I was very fortunate to play for the team I supported as a boy, and that shirt would allow me to remember the previous 20 years,” he explains, modestly summing up the simplicity of it all. Nigel loved playing for Watford, and Nigel doesn’t want to forget a thing. 


When I leave Nigel’s house, the living room looks like a bomb’s hit it. There’s stuff everywhere. Over the course of our chat, he’s fetched in crates of photographs, boxes of badges, a few old Watford handbooks, handfuls of old Watford ties, a 1980s Watford suit, bags of old Watford kit and loads more sundry items. (He has a menu from a 1980s players’ dinner that’s printed with in-jokes that are unrepeatable today.) I offer to help tidy up, but he says he needs to go through it all himself. 

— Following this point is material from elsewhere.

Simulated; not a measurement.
{"formula": "WO3", "space_group": "Pbcm", "property": "surface energy and band edges", "of": {"face": "(0 1 0)", "termination": "O, with W at 1.76 Å beneath it as cut"}, "method": {"name": "r²SCAN on a slab, with HSE06 for the band edges that are marked so", "program": "dft", "known_error": "In our tests on ten faces, ionisation energies were on average 0.4 eV off in HSE06 and 0.8 in r²SCAN, and up to 1.1 and 1.7 too low (MgO), and seven faces' affinities 0.3 and 0.4 eV off on average, and up to 0.9 and 1.2; the surface energy is untested."}, "notes": ["The cut isn't flat, but goes round some atoms.", "The cut breaks 6.9 W–O (2.11 Å) bonds per nm², for the two new faces together.", "The slab is bare and stoichiometric. A learned potential (PET-OMat) chose its cut and starting positions, from which r²SCAN relaxed it, with its middle held. A reconstruction may have been missed.", "The values leave out spin–orbit coupling.", "The remaining notes are on the crystal's structure and ground state.", "A real form can lie above another if it is made at high pressure or temperature. DFT can also misrank two forms, as r²SCAN puts rutile above anatase, and hcp Co above bcc.", "The gap in r²SCAN is typically 20 to 30% too narrow, by our tests."], "caution": "Some of these results are doubtful; see the notes after them.", "values": {"surface_energy_J_per_m2": null, "ionisation_energy_eV": 8.06, "electron_affinity_eV": 6.16, "ionisation_energy_hse06_eV": 8.79, "electron_affinity_hse06_eV": 6.01, "gap_at_face_eV": 1.9, "tensile_surface_stress_averaged_over_directions_N_per_m": 3.6, "outer_atoms_move_out_from_slab_middle_A": {"O": 0.17}}, "measured": ["Measured on WO3 (P21/c): electron affinity 6.4 eV."], "structure": {"cell": {"a": 3.874, "b": 7.728, "c": 7.461}, "sites": [["W", "4d", 0.0495, 0.2182, 0.25], ["O", "4c", 0.9957, 0.25, 0], ["O", "4d", 0.005, 0.9905, 0.25], ["O", "4d", 0.4958, 0.7374, 0.25]], "relaxed_in": "r²SCAN", "starting_structure": "a calculated one from the Materials Project", "slab": {"atoms": 48, "thickness_A": 23.2, "surface_cell": {"a": 3.87, "b": 7.46, "gamma": 90.0}}}, "ground_state": {"method": "r²SCAN", "program": "dft", "energy_above_hull_meV_per_atom": 7, "magnetic_order": "none"}, "notes_on_the_results": {"notes": ["Relaxed in a learned potential, the crystal would itself distort in this face's cell. That may have lowered the surface energy by up to 0.12 J/m², so it isn't given as a value. The slab's free planes may have distorted too, so its other values are less sure.", "The surface stress isn't converged with thickness: a thinner slab gives 2.5 N/m.", "The remaining notes are on the crystal's structure and ground state.", "The crystal's relaxation began in space group P2_1/c with 16 atoms in the primitive cell, and ended within 0.03 Å of the higher symmetry of space group Pbcm.", "The crystal lies 7 meV per atom above another structure of this formula, a measured one (COD 2106293) in space group P-1."]}, "run_times": {"this_property": ["The learned potential PET-OMat, first guess at the structure, which DFT may not use (16 atoms): 10 s on 4 vCPUs (AMD EPYC).", "The learned potential PET-OMat, screening and relaxations of candidate slabs, 4 runs (at most 128 atoms): from 2.6 min (1 face) to 9.3 min (12 faces) on 16 vCPUs (AMD EPYC), summing to 19 min.", "r²SCAN relaxation in a fixed cell, 8 runs (cell with vacuum): from 21 s (32 atoms, 15 k-points, 7 steps) to 1.7 min (96 atoms, 6 k-points, 8 steps) on 16 vCPUs, summing to 6.8 min.", "r²SCAN single point, 10 runs (cell with vacuum): from 9 s (32 atoms, 18 k-points) to 44 s (96 atoms, 9 k-points) on 16 vCPUs, summing to 4.3 min.", "r²SCAN single point, 5 runs: from 9 s (16 atoms, 63 k-points) to 23 s (32 atoms, 8 k-points, cell with vacuum) on 4 vCPUs (AMD EPYC), summing to 76 s.", "r²SCAN single point with band energies, 4 runs (cell with vacuum): from 46 s (48 atoms, 18 k-points, bands at 35 k-points) to 86 s (96 atoms, 9 k-points, bands at 16 k-points) on 16 vCPUs (AMD EPYC), summing to 4.5 min.", "r²SCAN single point with band energies, 2 runs (16 atoms, bands at 1 k-point): 7 s (54 k-points) and 8 s (45 k-points) on 4 vCPUs (AMD EPYC).", "HSE06 single point (16 atoms, 54 k-points): 20 s on 16 vCPUs (AMD EPYC).", "HSE06 single point, 3 runs (cell with vacuum): from 4.5 min (32 atoms, 8 k-points) to 22 min (64 atoms, 4 k-points) on 16 vCPUs, summing to 44 min.", "Together these used 21 vCPU-hours.", "These runs were for 4 cuts of its faces together."]}}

 My last question is whether there’s an item he wishes he’d got but doesn’t have. He knows the answer straightaway. He was very proud to have been voted Player Of The Season by the fans in 1992, but winners don’t get to keep the trophy or any kind of replica. All he received was a set of Clements vouchers, he says. Having got to know him a little, I’m now expecting him to run off and find the vouchers - carefully preserved - somewhere in the house. But Heidi says the vouchers were spent at the department store: she says Nigel bought a tracksuit. I grin. Having seen Nigel’s photo of the appalling 1990s tracksuit he was wearing at the trophy presentation, I’m not surprised he didn’t want to keep the club one.  

We say our goodbyes. Spending time with Nigel has been wonderful: it’s been a joy to learn how much his Watford career means to him. I haven’t learned this only by listening to what he said. Seeing his collection of memorabilia has proved it. The volume of stuff, the breadth of stuff, the types of items, the uniqueness of certain things, it tells you everything you need to know about the man who supported Watford as a boy, played for them at the highest level, and in the end spent twenty years at the club he loves, valuing every single day.  

I walk away down his driveway having thoroughly enjoyed my afternoon with such a modest, easy-going, and thoroughly likeable man. But as I drive away, I realise that what I actually liked about him most was that, at heart, he’s like any Watford fan.  If we had Nigel’s footballing ability and the chance to play for the club - even once - wouldn’t we want to capture and cherish every second of it? Nigel Gibbs is all of us.